EXERCISE REQUIREMENTS: Below are the records; copy every line in them that holds the string "cell".

*** SOURCE DATA ***

Relaxed structures from a DFT study of Cl on N's site in BN (F-43m)

They can include metastable forms and reference structures, such as a clean host or a free molecule. Learned potentials proposed many of the starting structures, and made any amorphous part.

A periodic cell (B64ClN63, charge +2), relaxed in r2SCAN:
128
Lattice="-7.2194 0 7.2194 0 7.2194 7.2194 -7.2194 7.2194 0" pbc="T T T"
B -1.833 3.638 1.818
B -3.578 5.384 1.817
B -0.172 1.975 1.972
B -5.242 7.046 1.973
N -2.712 2.71 2.711
N -4.508 4.508 2.709
N -6.305 6.293 2.727
N -8.142 8.131 2.729
B -1.831 1.814 3.639
B -3.609 3.61 3.611
B -0.009 3.634 3.636
B -5.404 5.386 3.639
B -1.806 5.412 3.613
B -7.219 7.216 3.637
B -3.582 7.209 3.638
B -5.413 9.023 3.638
N -4.505 2.709 4.507
N -6.321 4.511 4.511
N -2.708 4.511 4.51
N -8.123 6.316 4.512
N -4.506 6.311 4.516
N -9.924 8.118 4.511
N -6.316 8.12 4.511
N -8.124 9.93 4.516
B -3.58 1.812 5.388
B -5.403 3.637 5.385
B -1.807 3.61 5.413
B -7.218 5.419 5.421
B -3.607 5.411 5.415
B -0.009 5.386 5.388
B -9.019 7.22 5.422
B -5.412 7.216 5.421
B -1.833 7.207 5.387
B -7.219 9.024 5.421
B -3.614 9.02 5.421
B -5.416 10.823 5.421
N -6.307 2.73 6.292
N -8.12 4.509 6.316
N -4.507 4.514 6.313
N -9.927 6.314 6.316
N -6.313 6.317 6.316
N -2.712 6.312 6.313
N -11.709 8.129 6.294
N -8.118 8.123 6.317
N -4.514 8.118 6.316
N -9.922 9.93 6.312
N -6.32 9.924 6.317
N -8.124 11.723 6.311
B -5.247 1.971 7.048
B -0.167 7.051 7.051
B -7.217 3.636 7.222
B -3.582 3.635 7.213
B -9.017 5.419 7.221
B -5.411 5.422 7.218
B -1.829 5.385 7.21
B -10.801 7.219 7.221
B -7.217 7.219 7.221
B -3.617 7.217 7.218
B -9.017 9.024 7.217
B -5.416 9.021 7.221
B -1.831 9.02 7.221
B -7.219 10.821 7.22
B -3.614 10.821 7.221
B -5.415 12.605 7.219
N -8.146 2.73 8.128
N -9.925 4.51 8.115
N -6.314 4.514 8.121
N -11.707 6.291 8.128
N -8.119 6.316 8.123
N -4.512 6.317 8.119
Cl -13.533 8.121 8.126
N -9.923 8.12 8.122
N -6.317 8.121 8.118
N -2.71 8.12 8.122
N -11.712 9.946 8.11
N -8.12 9.923 8.117
N -4.512 9.923 8.122
N -9.924 11.73 8.121
N -6.314 11.728 8.123
N -8.143 13.513 8.11
B -5.414 3.635 9.025
B -7.22 5.42 9.027
B -3.613 5.417 9.021
B -9.015 7.215 9.027
B -5.416 7.221 9.021
B -1.829 7.22 9.024
B -10.802 9.023 9.023
B -7.217 9.021 9.022
B -3.617 9.025 9.027
B -9.018 10.822 9.022
B -5.411 10.818 9.027
B -7.218 12.606 9.024
N -8.125 4.517 9.931
N -9.921 6.312 9.931
N -6.317 6.316 9.923
N -11.71 8.111 9.946
N -8.119 8.118 9.923
N -4.513 8.121 9.924
N -13.545 9.944 9.945
N -9.924 9.924 9.925
N -6.315 9.923 9.924
N -11.732 11.734 9.925
N -8.12 11.728 9.925
N -9.927 13.537 9.923
B -5.418 5.418 10.826
B -7.22 7.215 10.821
B -3.613 7.221 10.824
B -9.018 9.02 10.825
B -5.41 9.025 10.822
B -10.828 10.828 10.827
B -7.217 10.821 10.825
B -9.025 12.633 10.828
N -8.124 6.312 11.725
N -9.926 8.123 11.73
N -6.316 8.12 11.725
N -11.729 9.926 11.732
N -8.12 9.924 11.731
N -13.535 11.728 11.731
N -9.926 11.73 11.728
N -11.731 13.536 11.728
B -5.415 7.219 12.607
B -7.216 9.021 12.608
B -9.025 10.829 12.632
B -10.828 12.631 12.631
N -8.143 8.111 13.511
N -9.925 9.924 13.535
N -11.73 11.73 13.536
N -13.545 13.515 13.513

A periodic cell (B64ClN63), relaxed in r2SCAN:
128
Lattice="-7.2194 0 7.2194 0 7.2194 7.2194 -7.2194 7.2194 0" pbc="T T T"
B -3.611 3.607 0.008
B -3.612 1.806 1.817
B -5.413 3.606 1.817
B -1.824 3.628 1.821
B -3.59 5.395 1.822
B -0.148 1.94 1.96
B -5.278 7.072 1.959
N -2.706 2.712 2.711
N -4.507 4.513 2.71
N -6.31 6.294 2.735
N -8.144 8.127 2.736
B -5.402 1.816 3.602
B -7.208 3.614 3.623
B -3.61 3.609 3.605
B -0.007 3.629 3.636
B -9.022 5.416 3.616
B -5.412 5.386 3.646
B -1.804 5.415 3.618
B -10.824 7.229 3.623
B -7.221 7.217 3.638
B -3.59 7.212 3.637
B -9.051 9.027 3.645
B -5.417 9.021 3.634
N -4.5 2.717 4.452
N -6.314 4.517 4.512
N -2.702 4.516 4.514
N -8.121 6.318 4.519
N -4.508 6.32 4.517
N -9.92 8.124 4.511
N -6.317 8.122 4.52
N -8.118 9.931 4.517
B -7.215 1.813 5.414
B -9.019 3.612 5.42
B -10.825 5.419 5.419
B -7.207 5.409 5.417
B -3.609 5.429 5.424
B -0.008 5.396 5.404
B -12.625 7.224 5.413
B -9.029 7.23 5.417
B -5.413 7.215 5.426
B -1.824 7.21 5.404
B -7.222 9.026 5.426
B -3.611 9.023 5.424
B -9.008 10.829 5.425
B -5.415 10.827 5.424
B -3.653 1.881 5.467
B -5.333 3.563 5.47
N -6.359 2.73 6.297
N -8.122 4.515 6.322
N -4.497 4.578 6.313
N -9.924 6.316 6.322
N -6.317 6.322 6.321
N -2.707 6.32 6.319
N -11.707 8.081 6.295
N -8.116 8.12 6.321
N -4.511 8.122 6.322
N -9.861 9.94 6.312
N -6.315 9.927 6.322
N -8.117 11.732 6.319
B -4.999 2.22 6.811
B -0.154 7.065 7.088
B -7.214 3.617 7.217
B -3.651 3.568 7.155
B -9.019 5.419 7.22
B -5.4 5.43 7.216
B -10.82 7.226 7.217
B -7.216 7.222 7.222
B -3.613 7.215 7.226
B -9.008 9.038 7.215
B -5.414 9.024 7.228
B -1.823 9.021 7.23
B -7.223 10.825 7.226
B -9.049 12.608 7.227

*** End of SOURCE DATA ***

SOLUTION TO THIS PROBLEM:
A periodic cell (B64ClN63, charge +2), relaxed in r2SCAN:
A periodic cell (B64ClN63), relaxed in r2SCAN:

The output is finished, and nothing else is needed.